I wrote this last week’s Saturday in my Facebook notes 🙂

Awesome God!

OK!! I can’t wait to write this note and share it to all of you! I’ve been thinking what to write since last night, there are so much but I’m just gonna try to write it as short, sharp, and clear as I could. I hope this note will be a blessing for you as the Holy Spirit reveals His words regardless your life situations that may be different than mine 🙂

Before I came to the camp I said to God I don’t want any emotional play, I just want to taste and see that God is real, and I want to get His special words and guidance esp before I’m going back to Indo end of this month (how fast!)

The theme is “Back to Basic”, and I thought the speakers (Ko Dan, my pastor & Ps.
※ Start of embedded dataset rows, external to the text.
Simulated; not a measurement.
{"formula": "Sr2RhSn2", "space_group": "C2/m", "property": "orbital make-up of the electronic states", "method": {"name": "r²SCAN, with Löwdin's projections of the states", "program": "our DFT code", "known_error": "In our tests on 61 crystals, our DFT code and VASP agreed within 0.05 eV on a centre and 1 point on a share nine times in ten, but another choice of orbitals often changes a share by 10 to 60% of itself, and typically moves a centre by 0.1 eV, or by 0.3 for an early metal's d and 0.7 for a metal's p."}, "notes": ["Our DFT code projects the states on free atoms' orbitals, made orthogonal by Löwdin's method, and our own script averages over energy, so counts and shares are approximate.", "A shell's centre is the mean energy of the middle 80% of its filled states, over all its element's atoms, and its marks are the means around their 10% and 90% points. Its count includes its share of the bonds, so a formally empty shell has one too.", "Energies are from the Fermi level, and states are counted down to −12 eV, or −17 for Sn 5s and Sn 5p. A shell may have gaps between its marks, so its centre is a mean and needn't be a level. Weight in a distant band can pull a mark far out, and the centre too.", "Densities of states are of both spins, and are converged to about 5%, except beside narrow peaks and in dips. Those at the Fermi level are averaged over about 0.1 eV, so beside a steep edge they take in its tail.", "The rest of the states lies in shells that aren't named, such as most elements' outer s, or in no orbital, as between the atoms. Most metals' empty p shells aren't projected on, so their neighbours' counts and shares take in part of that weight.", "The empty d shell of Sr is projected on for the shares, and not for the counts.", "The d shell of Sr is wide enough to take in part of the neighbours' states, so its weight at the Fermi level can be too high.", "These states are calculated without spin–orbit coupling, which would split Sn 5p."], "values": {"filled_shells": {"Rh 4d": {"electrons_per_atom": 8.6, "centre_eV": -2.08, "lower_mark_eV": -3.3, "upper_mark_eV": -0.9}, "Sn 5s": {"electrons_per_atom": 1.6, "centre_eV": -7.29, "lower_mark_eV": -8.4, "upper_mark_eV": -4.1}, "Sn 5p": {"electrons_per_atom": 3.3, "centre_eV": -2.03, "lower_mark_eV": -4.0, "upper_mark_eV": -0.4}}, "states_at_the_fermi_level_per_eV_per_atom": 0.51, "mean_states_per_eV_per_atom_in_ranges_from_the_fermi_level": {"−1.5 to 0 eV": 0.73, "−0.3 to 0 eV": 0.47, "0 to 0.3 eV": 0.62, "0 to 1.5 eV": 0.53}, "shares_at_the_fermi_level_percent": {"Sn 5p": 40, "Sr 4d": 29, "Rh 4d": 20, "Sn 5s": 2, "the rest": 9}, "states_at_the_fermi_level_per_eV_per_atom_of_its_element": {"Sr 4d": 0.37, "Rh 4d": 0.52, "Sn 5s": 0.027, "Sn 5p": 0.51}}, "structure": {"cell": {"a": 11.698, "b": 4.762, "c": 11.553, "beta": 116.82}, "sites": [["Sr", "4i", 0.0087, 0, 0.1669], ["Sr", "4i", 0.1864, 0, 0.6096], ["Rh", "4i", 0.2833, 0, 0.1551], ["Sn", "4i", 0.3172, 0, 0.9375], ["Sn", "4i", 0.4908, 0, 0.6255]], "relaxed_in": "r²SCAN", "starting_structure": "a calculated one from the Alexandria database"}, "ground_state": {"method": "r²SCAN", "program": "our DFT code", "energy_above_hull_meV_per_atom": 37, "magnetic_order": "none"}, "notes_on_the_results": {"notes": ["Within 1.5 eV of the Fermi level the density of states, per eV and atom and averaged over about 0.1 eV, is highest (0.96) at −1.30 eV. Within 1.5 eV of the Fermi level it is lowest (0.34) at +0.85 eV."]}, "run_times": {"this_property": ["Our DFT code, r²SCAN single point with density of states, 2 runs (10 atoms, 8×8×8 k-mesh, 15×15×15 k-mesh for the density of states): 1.9 to 2.0 min each on 16 vCPUs (AMD EPYC).", "Of these, the runs added for the analysis of the shells (methods run: r²SCAN) used 31 vCPU-minutes.", "Of these, the runs added for the analysis of the Fermi level (methods run: r²SCAN) used 33 vCPU-minutes.", "A calculation may also rest on runs that weren't added for it."]}}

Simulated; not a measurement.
{"formula": "K2HgTiO4", "space_group": "C2", "property": "effective masses", "method": {"name": "r²SCAN without spin–orbit coupling or phonons, as the bare bands' conductivity masses, averaged over each edge's carriers at 300 K", "program": "The DFT code and BoltzTraP2 26.3.1", "known_error": "In our tests against HSE06 with spin–orbit coupling, r²SCAN's mean masses were 8% off for the electrons of 12 semiconductors and 13% off for the holes of nine, which were mostly too light."}, "notes": ["A carrier's mass is the harmonic mean over directions.", "The distance to the next band is the least at one k-point, among the states within 0.1 eV of the edge.", "Spin–orbit coupling on its heavy atoms can change the masses markedly.", "Coordinates of k are in the reciprocal axes of the conventional cell.", "The remaining notes are on the crystal's structure and ground state.", "The gap in r²SCAN is typically 20 to 30% too narrow, by our tests."], "values": {"electron_mass_mₑ": 1.1, "electron_masses_by_direction_mₑ": {"at 5° from the normal to the ab plane": 0.81, "at 5° from a": 1.2, "along b": 1.3}, "electron_density_of_states_mass_mₑ": 1.1, "effective_density_of_conduction_states_at_300_K_per_cm3": 2.7e+19, "conduction_bottom_at": "Γ", "distance_to_the_next_conduction_band_eV": 1.74, "hole_mass_mₑ": 2.0, "hole_masses_by_direction_mₑ": {"at 11° from a": 1.0, "along b": 2.5, "at 11° from the normal to the ab plane": 7.7}, "hole_density_of_states_mass_mₑ": 3.7, "effective_density_of_valence_states_at_300_K_per_cm3": 1.8e+20, "valence_top_at": "near k = (0.95, 0, −0.26)", "distance_to_the_next_valence_band_eV": 0.51}, "structure": {"cell": {"a": 8.646, "b": 7.246, "c": 6.002, "beta": 133.13}, "sites": [["K", "2a", 0, 0, 0], ["K", "2b", 0, 0.2111, 0.5], ["Hg", "2a", 0, 0.5183, 0], ["Ti", "2b", 0, 0.7019, 0.5], ["O", "4c", 0.1473, 0.5468, 0.4459], ["O", "4c", 0.1885, 0.8338, 0.8387]], "relaxed_in": "r²SCAN", "starting_structure": "a calculated one from the Alexandria database"}, "ground_state": {"method": "r²SCAN", "program": "dft", "energy_above_hull_meV_per_atom": 54, "magnetic_order": "none"}, "run_times": {"this_property": ["r²SCAN single point with band energies, 2 runs (8 atoms, 4×4×4 k-mesh): 11 s (bands at 1 k-point) and 21 s (bands at 116 k-points) on 4 vCPUs (Intel Xeon).", "r²SCAN single point with band energies, 4 runs (8 atoms, 4×4×4 k-mesh): from 8 s to 14 s (both of those: bands at 320 k-points) on 16 vCPUs, summing to 43 s.", "BoltzTraP2, band interpolation and Boltzmann transport (8 atoms, 2 bands, 611 irreducible k-points): 11 s on 4 vCPUs (Intel Xeon).", "Together these used 14 vCPU-minutes."]}}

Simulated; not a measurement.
{"formula": "GaAlSeS", "space_group": "P3m1", "property": "dielectric response", "method": {"name": "r²SCAN perturbation theory for the field, and r²SCAN+rVV10 finite displacements for the vibrations, at 0 K", "program": "dft", "known_error": "In our tests against measurements, in r²SCAN, electronic permittivities of main-group and closed-shell compounds were typically 4% too high (65 crystals), and static ones under 20 were 4% off (85, mostly measured at room temperature)."}, "notes": ["The indices and the reflectance, at normal incidence, hold well below the gap and above the vibrations, and the polarisability is by Clausius and Mossotti's relation. A single permittivity is a mean over directions, and the single index and the reflectance follow from the mean electronic permittivity. The principal indices are listed lowest first, and the birefringence is their spread.", "Tensors have x along a and y in the plane of a and b, and a Born tensor is that of the atom at its site's listed position, with a row for each direction of the field.", "The listed frequencies are harmonic, at Γ and transverse, with each degenerate set given once. Stability away from Γ wasn't calculated.", "The static permittivity is for a cell that keeps its shape, so it leaves out any part from a piezoelectric strain.", "The remaining notes are on the crystal's structure and ground state.", "The gap in r²SCAN+rVV10 is typically 20 to 30% too narrow, by our tests."], "structure": {"cell": {"a": 3.673, "c": 7.95}, "sites": [["Ga", "1a", 0, 0, 0], ["Al", "1a", 0, 0, 0.312], ["Se", "1b", "1/3", "2/3", 0.848], ["S", "1c", "2/3", "1/3", 0.4346]], "relaxed_in": "r²SCAN+rVV10", "starting_structure": "a calculated one from the Alexandria database"}, "values": {"static_permittivity": 7.95, "electronic_permittivity": 5.89, "ionic_permittivity": 2.06, "refractive_index": 2.43, "principal_refractive_indices": [2.199, 2.533, 2.533], "birefringence": 0.334, "reflectance_below_the_gap": 0.173, "electronic_polarisability_Å3_per_formula_unit": 13.7, "static_permittivity_tensor": [[9.26, 0, 0], [0, 9.26, 0], [0, 0, 5.33]], "electronic_permittivity_tensor": [[6.42, 0, 0], [0, 6.42, 0], [0, 0, 4.84]], "born_charges_e": [{"site": "Ga", "mean": 1.61, "tensor": [[2.12, 0, 0], [0, 2.12, 0], [0, 0, 0.6]]}, {"site": "Al", "mean": 1.99, "tensor": [[2.32, 0, 0], [0, 2.32, 0], [0, 0, 1.31]]}, {"site": "Se", "mean": -1.73, "tensor": [[-2.19, 0, 0], [0, -2.19, 0], [0, 0, -0.83]]}, {"site": "S", "mean": -1.86, "tensor": [[-2.25, 0, 0], [0, -2.25, 0], [0, 0, -1.08]]}], "infrared_active_frequencies_cm-1": [78, 172, 215, 274, 363, 436], "permittivity_that_each_adds": [0.0, 0.0, 0.93, 0.1, 0.97, 0.07], "other_optical_frequencies_cm-1": [], "highest_polar_longitudinal_frequency_cm-1": 445}, "ground_state": {"method": "r²SCAN+rVV10", "program": "dft", "energy_above_hull_meV_per_atom": 67, "magnetic_order": "none"}, "notes_on_the_results": {"notes": ["Of the 2.06 that the ions add to the mean permittivity, 0.97 comes from the vibration at 363 cm⁻¹ (kinetic energy 55% Al and 45% S) and 0.93 from that at 215 cm⁻¹ (53% Ga and 47% Se). The polar vibrations' mean frequency, weighted by what each adds and taken over inverse squares, is 266 cm⁻¹.", "The lowest optical vibration's kinetic energy is 40% S, 32% Al, 15% Se and 13% Ga, and the highest one's 70% Al and 21% S."]}, "run_times": {"this_property": ["r²SCAN+rVV10 finite-difference Γ-point phonons with their ground state (4 atoms, 243 k-points): 19 s on 16 vCPUs (Intel Xeon).", "r²SCAN DFPT permittivity and Born charges with their ground state (4 atoms, 243 k-points, further k-points of its own for the field's response): 41 s on 4 vCPUs (Intel Xeon).", "Together these used 7.8 vCPU-minutes."]}}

Mark McLendon – a really funny guy for sure!) would discuss about “Jesus & His sacrifice at the cross” (I thought that was the basic of Christianity), instead they discussed about what is life, our destiny, our purpose and calling, eternal life, and Kingdom of God! (so deeppp :P)

First day and night I didn’t get much, I was too sleepy to listen to the sermons! I accidentaly slept when I was writing *upsss… first time happened (the memory will last in my ‘unbalanced writing’ in my 365 notebook :P)
Then on second day session 4, Ko Dan had an altar call, for those who were willing and ready to do God’s calling in our life. I knew God’s calling in my life as the big picture (to bring lost souls in my family & community through any ways), but I didn’t know the exact details of the puzzle, yet.
When KD anointed me with the oil, I felt a deep pressure in my heart, I couldn’t hold it I just cried and cried as KD spoke to me simple words,

“Just follow Me, I will lead you”

As simple as that but I knew God Himself was speaking those words to me through KD!
You know when God speaks, He doesn’t need many words, simple words will always burn my heart and soul! And this has become my rhema (God’s spoken words for me, me only!)
I cried and cried even after I went back to my seat, my heart said at that time, “God, nobody ever loved me the way You do!” (I actually said it to God in Indo, I feel it is more intimate, “Tuhan, aku ga pernah dikasihi seperti ini!! Seumur hidup aku ga pernah ngerasaiin dikasihi seperti ini!Hanya Engkau yg mengasihi aku THIS much!“)
I just felt God’s love so deep, I couldn’t even describe how deep, how great His love is! God’s love is just indescribeable, it can only be experienced and to be enjoyed…

Then Holy Spirit spoke to me, He said, “Nat, too many times you only use your physical eyes in seeing things. If you want to follow Me, you have to see by faith!”

I kept thinking, from many words that God could speak, He instead spoke to me, “Just follow Me”… That is such an assurance! Holy Spirit asked me rhetorically, “is it hard to just follow?”…. No, it’s not hard, Lord… Just following is never hard! It’s supposed to be not hard, it MUST be easy! Especially if following Someone whose wisdom as great as Yours!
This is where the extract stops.